A drought-ravaged village in Mauritania. Credit: United Nations/flickr Building new reservoirs is a costly proposition, and they’d have to be built to handle the added challenge of capturing water from extreme rainfall.

“There is a general conclusion that more rain is likely to come in heavier downpours, with longer periods in between,” he said. “So that raises the specter of both flooding and drought because in a heavy downpour most of the water runs off, and unless there is man-made storage somewhere, it quickly ends up in the sea, and is no longer fresh water.”

That’s a major concern in Rocky Mountain states such as Colorado, which contains the headwaters of some of the most important rivers in the West, including the Colorado River, which provides water to drought-stricken Phoenix and Los Angeles.

Spring snowmelt in Colorado could come up to 17 days earlier than today, and some rivers the state relies on for fresh water supplies could see streamflows decline by up to 35 percent, according to a 2012 Colorado climate vulnerability study.

“As the climate warms, more water will evaporate and sublimate from mountain snowpacks before it ever reaches reservoirs, and agricultural demand will rise,” meaning that there will be less water to go around as a booming population conflicts with a decreasing and less predictable water supply, Colorado State University atmospheric scientist Scott Denning told Climate Central in January.

The MIT report cautions that any projections of regional precipitation patterns and the processes that control runoff from mountain snowpack in a warming world are extremely uncertain, and rain and snowfall are likely to vary widely from year to year and decade to decade.

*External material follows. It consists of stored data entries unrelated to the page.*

r2SCAN run on ordered AcSe0.5S0.5 (10-14) surface (No. 166) finished: surface energy γ = 0.6 J/m^2
HSE06 run on Sn2GeO6 (P21/c) finished: theoretical band gap Eg = 3.3 eV
r2SCAN run on In2 Pd1 Rh1 (110) surface (No. 225) finished: r2SCAN molecular adsorption energy of H2 = -0.19 eV
r2SCAN run on Hf1 Mo7 (No. 12) finished: cell volume per atom = 16 A^3/atom
r2SCAN run on Be1 Pt1 (No. 198) finished: D_calc = 14.34 g/cm3, formation energy with respect to competing phases = 111 meV per atom, cohesive energy Ec = 5.39 eV/atom, total DOS at the Fermi energy = 0.28 per eV per atom
HSE06 run on As2 Mg2 Sr1 (No. 62) finished: theoretical direct band gap = 2.11 eV
r2SCAN run on Bi1 Nb1 O4 (010) surface (No. 15) finished: surface energy γ = 0.5 J/m^2
r2SCAN run on La1 Ru3 Th2 (No. 59) finished: magnetization M = 0.0 μ_B/atom
r2SCAN run on Co1 Ir3 (No. 139) finished: maximum local moment m_max = 2.08 Bohr magnetons, saturation magnetisation μ_0M_s = 0.57 T, abs((N_↑ − N_↓)/(N_↑ + N_↓)) at EF = 22 %, FM stabilisation energy against the most favourable competing order = 5 meV per magnetic atom
r2SCAN+rVV10 run on CsSc18As12Te9 (P-62m) finished: surface energy weighted by Wulff facet area fractions = 0.43 J/m^2, dominant facet family's share of the equilibrium crystal shape (ECS) area = 67 %, Wulff shape flatness = 3.63, equilibrium crystal shape (ECS) elongation = 1, sphericity (Wulff construction) = 0.69, formation energy of a 5-nanometer particle = -1.384 eV/atom
an optimally tuned hybrid (PBE-based) run on LiAg2CuSi2S6 (Pc) finished: tuned short-range exact-exchange mixing parameter = 38.2 %, quadratic spread of the Wannier function used to tune the functional = 2.03 Å²
r2SCAN+D4 run on Bi4 Pt1 Te3 (No. 166) finished: cell volume per atom = 32 A^3/atom
r2SCAN+U, Reuss's bound at 300 K run on Ca3 Mn8 O16 Sr1 (No. 6) finished: r2SCAN+U Reuss bulk modulus BR at 300 K = 114.1 GPa
HSE06 run on Al1 Cu2 Ga1 O4 (No. 15) finished: magnetization M = 0.0 μ_B/atom
r2SCAN+rVV10 run on K3 Sb6 Te4 Ti8 (No. 166) finished: magnetization M = 0.0 μ_B/atom
r2SCAN+rVV10 run on O49 Te24 (No. 1) finished: self-trapping energy for holes = 1.30 eV, energy of the self-trapped hole level above the valence band maximum = 2.40 eV
r2SCAN+rVV10 run on K3 O1 Sb1 (No. 8) finished: cell volume per atom = 30 A^3/atom
r2SCAN+rVV10 run on As1 B1 O3 (No. 147) finished: magnetization M = 0.0 μ_B/atom
r2SCAN run on SrO2 (I41/acd) finished: cell volume per atom = 14 A^3/atom; vs expt.: SrO2 (I4/mmm): volume = 13.76 Å³/atom (diffraction)
r2SCAN+rVV10 run on Al5 Ga1 S2 Se10 Zn3 (No. 5) finished: D_calc = 4.27 g/cm3, formation energy with respect to competing phases = 34 meV per atom, cohesive energy Ec = 3.80 eV/atom
r2SCAN+rVV10 run on Ge1 Na4 P4 Sn3 (No. 156) finished: elastic shear modulus = 22 GPa, Young's modulus E = 55 GPa
r2SCAN+rVV10 run on S12 Se2 Zr7 (No. 147) finished: cell volume per atom = 23 A^3/atom
r2SCAN run on B2 Mg1 O5 Sr1 (No. 1) finished: theoretical direct band gap = 6.05 eV
HSE06 run on Ca1 Hf2 Na1 O9 Sr1 Ta1 (No. 62) finished: cell volume per atom = 13 A^3/atom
First-principles data

| formula | symmetry | method | result |
|---|---|---|---|
| Sc2GaSb | Cmcm, #63 | DFT (r2SCAN) | interband ε2 (3 eV) 12; interband ε2 (5 eV) 9.4 |
| LaY2In2 | P-1, #2 | DFT (r2SCAN) | formation energy -0.47 eV per atom |
| MoCl3 | P-31c | r2SCAN+U+rVV10 | field gradient Vzz (Cl) -12.3 ×10²¹ V/m²; field gradient's asymmetry (Cl) 0.32; quadrupole coupling size (Cl) 24.3 MHz; highest NQR line (Cl) 12.4 MHz |
| YMgCrS4 | Imma, #74 | r2SCAN + SOC | magnetic anisotropy constant 0.016 MJ/m³; magnetic anisotropy energy 0.015 meV per magnetic atom |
DFT results

compound & symmetry & system & theory & result \\
\hline
Ta$_{5}$C$_{2}$Ge$_{2}$Sn & R3m, rhombohedral & - & DFT (LDA) & density of states within about 0.2 eV of the Fermi level 0.714 states/eV per atom \\
VAu & P4/nmm, tetragonal & pressure: 8 GPa & r2SCAN+SOC & density of states within about 0.2 eV of the Fermi level 0.592 states/eV per atom; largest spin moment on one atom 0.777 μB; largest orbital moment on one atom, in size 0.005 μB \\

First-principles data

Compound & Symmetry & System & experimental value & Functional & Remark & Result \\
\hline
ordered Ge$_{0.5}$Si$_{2.5}$N$_4$ & Pm, #6 & neutral vacant Si site (site 3 of 5), 28-atom host supercell & - & GGA-PBE & doubtful: the moment doesn't fit the electron count, so bands are partly filled on this k-mesh & net spin moment of the cell 0.657 μB; largest spin moment on one atom 0.432 μB \\
SiC & Imm2, #44 & - & SiC (alpha, wurtzite, P63mc): electron mass 0.6 m_e (300 K) & DFT-LDA & doubtful: the gap is so narrow that the bands may be inverted & electron effective mass 0.32 electron masses \\
ZnHg$_2$Be & P2$_1$, #4 & - & - & GGA-PBEsol & - & formation energy 0.21 eV per atom \\
TaNSe(001) surface & P2$_1$/c, #14 & 11.2 Å thick film & - & GGA-PBEsol & - & surface energy 1.35 J/m² \\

DFT results

Task: estimate the r2SCAN-D4//ωB97X-D3(BJ) result for gaseous MoEtCl3 (name: trichloro(ethyl)molybdenum) (remark: the singlet is spin-contaminated, so the true gap is probably about twice this).
Answer: singlet–triplet electronic energy gap (ES − ET) 0.43 eV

Computed values

At the hybrid DFT (HSE06) level, rock-salt baria (space group Fm-3m, #225) shows a polycrystalline P-wave velocity of 4.568 km s⁻¹, a speed of sound (shear waves, polycrystal) of 2.499 km s⁻¹ and a θ_D from elastic constants of 300.0 K. Measurements on it find a longitudinal speed of sound of 4.528 km/s (rock salt, 296 K, adiabatic, Hill average of single-crystal constants, ultrasonic pulse), a transverse speed of sound of 2.43 km/s (rock salt, 298 K, adiabatic, Hill average of single-crystal constants, ultrasonic pulse) and a Debye temperature of 297 K (rock salt, 296 K, from elastic constants, Hill average of single-crystal constants).
According to SevenNet-l3i5 (machine-learned potential), the rubidium actinium osmium oxide Rb2AcOsO6 (space group Fm-3m, #225) has a polycrystalline P-wave velocity of 4.781 km s⁻¹, a speed of sound (shear waves, polycrystal) of 2.607 km s⁻¹ and a θ_D from elastic constants of 337.4 K.
At the DFT (PBEsol) level, the Zr-Pt-In-Ga compound Zr8Pt2InGa5 (space group I4/mmm, #139) shows a polycrystalline P-wave velocity of 4.625 km s⁻¹, a speed of sound (shear waves, polycrystal) of 2.403 km s⁻¹ and a θ_D from elastic constants of 303.4 K.
According to DFT (r2SCAN), Ca6La3AlGa2N3 (space group C2/m) has a polycrystalline P-wave velocity of 5.180 km s⁻¹, a speed of sound (shear waves, polycrystal) of 3.035 km s⁻¹ and a θ_D from elastic constants of 347.1 K.
At the PET-OMat-S (machine-learned potential) level, L12 SnNi3 (space group Pm-3m) shows a polycrystalline P-wave velocity of 5.256 km s⁻¹, a speed of sound (shear waves, polycrystal) of 2.805 km s⁻¹ and a θ_D from elastic constants of 397.7 K.
At the PET-OMat-S (machine-learned potential) level, CoPTe (space group P213, #198) shows a polycrystalline P-wave velocity of 5.689 km s⁻¹, a speed of sound (shear waves, polycrystal) of 3.393 km s⁻¹ and a θ_D from elastic constants of 437.9 K.
According to DFT (PBEsol), Ca2MnBiO6 (space group C2/m) (remark: not the ground state) has a polycrystalline P-wave velocity of 5.582 km s⁻¹, a speed of sound (shear waves, polycrystal) of 2.317 km s⁻¹ and a θ_D from elastic constants of 338.2 K.
According to DFT (PBEsol), GaAlBAs3 (space group Imm2, #44) has a polycrystalline P-wave velocity of 5.738 km s⁻¹, a speed of sound (shear waves, polycrystal) of 3.324 km s⁻¹ and a θ_D from elastic constants of 408.4 K.
At the DFT (PBEsol) level, Ca4TeSF4 (space group Cmmm) (remark: doubtful: it relaxed to a cell whose proportions differ from the given one's by over 8%) shows a polycrystalline P-wave velocity of 5.154 km s⁻¹, a speed of sound (shear waves, polycrystal) of 2.658 km s⁻¹ and a θ_D from elastic constants of 339.8 K.
According to DFT (PBEsol), ordered Hf0.5Ti0.5Ag5 (space group I4/mmm, #139) has a polycrystalline P-wave velocity of 3.959 km s⁻¹, a speed of sound (shear waves, polycrystal) of 1.813 km s⁻¹ and a θ_D from elastic constants of 236.9 K.
At the DFT (PBEsol) level, the yttrium scandium gallium oxide Y5ScGa2O2 (space group Amm2, #38) shows a polycrystalline P-wave velocity of 5.318 km s⁻¹, a speed of sound (shear waves, polycrystal) of 3.079 km s⁻¹ and a θ_D from elastic constants of 376.7 K.
At the hybrid DFT (HSE06) level, Rb2TiBr6 (space group Fm-3m) shows a polycrystalline P-wave velocity of 2.140 km s⁻¹, a speed of sound (shear waves, polycrystal) of 1.191 km s⁻¹ and a θ_D from elastic constants of 122.1 K.
According to DFT (PBEsol), spinel cadmium aluminum oxide has a polycrystalline P-wave velocity of 7.357 km s⁻¹, a speed of sound (shear waves, polycrystal) of 3.664 km s⁻¹ and a θ_D from elastic constants of 558.0 K.
According to AM05, antiperovskite Ba3SnO (space group Pm-3m) has a polycrystalline P-wave velocity of 3.686 km s⁻¹, a speed of sound (shear waves, polycrystal) of 2.207 km s⁻¹ and a θ_D from elastic constants of 229.0 K.
According to PET-OMat-S+D3(BJ) (machine-learned potential), Al3Ga3N5P (space group P1, #1) has a polycrystalline P-wave velocity of 7.933 km s⁻¹, a speed of sound (shear waves, polycrystal) of 4.557 km s⁻¹ and a θ_D from elastic constants of 654.2 K.
According to DFT (PBEsol), BaSr3Se3Te (space group Immm, #71) has a polycrystalline P-wave velocity of 3.932 km s⁻¹, a speed of sound (shear waves, polycrystal) of 2.277 km s⁻¹ and a θ_D from elastic constants of 234.5 K.
At the DFT (r2SCAN) level, the barium strontium indium phosphide BaSrIn2P2 (space group Imma, #74) shows a polycrystalline P-wave velocity of 3.728 km s⁻¹, a speed of sound (shear waves, polycrystal) of 2.172 km s⁻¹ and a θ_D from elastic constants of 227.8 K.
According to DFT (r2SCAN), InAlGa2P3As (space group Pm, #6) has a polycrystalline P-wave velocity of 5.796 km s⁻¹, a speed of sound (shear waves, polycrystal) of 3.320 km s⁻¹ and a θ_D from elastic constants of 390.7 K.
At the DFT (PBEsol) level, the Mo-Pt-Ni compound MoPt6Ni5 (space group Immm, #71) shows a polycrystalline P-wave velocity of 4.982 km s⁻¹, a speed of sound (shear waves, polycrystal) of 2.591 km s⁻¹ and a θ_D from elastic constants of 365.7 K.
At the DFT (PBEsol) level, the Ir-Mg-Zn-Al compound Ir4MgZnAl2 (space group I4/mmm, #139) shows a polycrystalline P-wave velocity of 5.264 km s⁻¹, a speed of sound (shear waves, polycrystal) of 2.941 km s⁻¹ and a θ_D from elastic constants of 408.4 K.
According to MACE-MPA-0 (machine-learned potential), SnGe2Si3C2 (space group Cm, #8) (remark: doubtful: it relaxed to a cell whose proportions differ from the given one's by over 8%) has a polycrystalline P-wave velocity of 5.452 km s⁻¹, a speed of sound (shear waves, polycrystal) of 2.530 km s⁻¹ and a θ_D from elastic constants of 330.7 K.
According to DFT (r2SCAN), Zn12Sb5As3O24 (space group P1, #1) has a polycrystalline P-wave velocity of 3.382 km s⁻¹, a speed of sound (shear waves, polycrystal) of 1.913 km s⁻¹ and a θ_D from elastic constants of 251.3 K.
According to PET-OMat-S (machine-learned potential), Ga4Al2PSb2As3 (space group P1, #1) has a polycrystalline P-wave velocity of 4.758 km s⁻¹, a speed of sound (shear waves, polycrystal) of 2.786 km s⁻¹ and a θ_D from elastic constants of 313.8 K.
According to DFT (PBEsol), NbMoWPt2Si6 (space group Cm, #8) has a polycrystalline P-wave velocity of 5.548 km s⁻¹, a speed of sound (shear waves, polycrystal) of 2.771 km s⁻¹ and a θ_D from elastic constants of 381.3 K.
According to DFT (PBEsol), FePt2Ga (space group I4/mmm) has a polycrystalline P-wave velocity of 4.512 km s⁻¹, a speed of sound (shear waves, polycrystal) of 2.153 km s⁻¹ and a θ_D from elastic constants of 299.6 K.
According to DFT (PBEsol), ordered Hf0.75Zr0.25Si2 (space group Cm, #8) has a polycrystalline P-wave velocity of 6.088 km s⁻¹, a speed of sound (shear waves, polycrystal) of 3.709 km s⁻¹ and a θ_D from elastic constants of 484.3 K.
At the DFT (r2SCAN) level, Al7P4SbAs2 (space group P1, #1) shows a polycrystalline P-wave velocity of 6.769 km s⁻¹, a speed of sound (shear waves, polycrystal) of 3.873 km s⁻¹ and a θ_D from elastic constants of 455.5 K.
At the DFT (r2SCAN) level, the platinum iron silicide Pt2Fe3Si2 (space group C2/m, #12) shows a polycrystalline P-wave velocity of 4.754 km s⁻¹, a speed of sound (shear waves, polycrystal) of 2.243 km s⁻¹ and a θ_D from elastic constants of 319.0 K.
At the MACE-MPA-0 (machine-learned potential) level, the cobalt copper selenide Co4CuSe8 (space group F-43m, #216) shows a polycrystalline P-wave velocity of 3.948 km s⁻¹, a speed of sound (shear waves, polycrystal) of 2.029 km s⁻¹ and a θ_D from elastic constants of 250.9 K.
At the DFT (PBEsol) level, the Ir-Rh-Co compound IrRh2Co4 (space group C2/m, #12) shows a polycrystalline P-wave velocity of 5.664 km s⁻¹, a speed of sound (shear waves, polycrystal) of 3.088 km s⁻¹ and a θ_D from elastic constants of 448.1 K.
At the PET-OMat-S (machine-learned potential) level, B2Al3In3Sb4As4 (space group C2, #5) shows a polycrystalline P-wave velocity of 4.437 km s⁻¹, a speed of sound (shear waves, polycrystal) of 2.449 km s⁻¹ and a θ_D from elastic constants of 274.8 K.
According to DFT (PBEsol), Sc4Ni4GaSi3 (space group P2/m) has a polycrystalline P-wave velocity of 6.723 km s⁻¹, a speed of sound (shear waves, polycrystal) of 3.812 km s⁻¹ and a θ_D from elastic constants of 523.4 K.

Not all studies focusing on water security have shown water stress easing much at all in a warming world.

A 2013 study by researchers at the Potsdam Institute for Climate Impact and Research showed that declining precipitation and increasing evapotranspiration will strain water supplies in many areas, especially the U.S. Southwest, affecting 2 billion people globally.

A Pacific Northwest National Laboratory (PNNL) study published in August showed that without any climate policy curbing global greenhouse gas emissions, half of the world’s population is will be living under “extreme” water scarcity by the end of the century.

These studies reach different conclusions because there are multiple ways to measure water stress: Some studies focus only on water supply, while others, such as the MIT report, focus on both supply and demand. Each study also uses its own assessment of hydrology, the effects of climate change and other factors, said PNNL climate scientist Mohamad Hejazi, lead author of the PNNL water scarcity study.

In some cases, studies may significantly underestimate overall water deficit in some areas in a warming world, he said.

“This (MIT) study constitutes one plausible scenario, but it is not definitive,” he said.

MIT’s report was published Monday following the United Nations Climate Summit in New York the previous week, when the Obama administration committed to greenhouse gas emissions cuts to be included in a treaty expected to be signed in Paris in 2015. The Paris negotiations will be known as COP 21, or the 21st Conference of the Parties to the UN Framework Convention on Climate Change.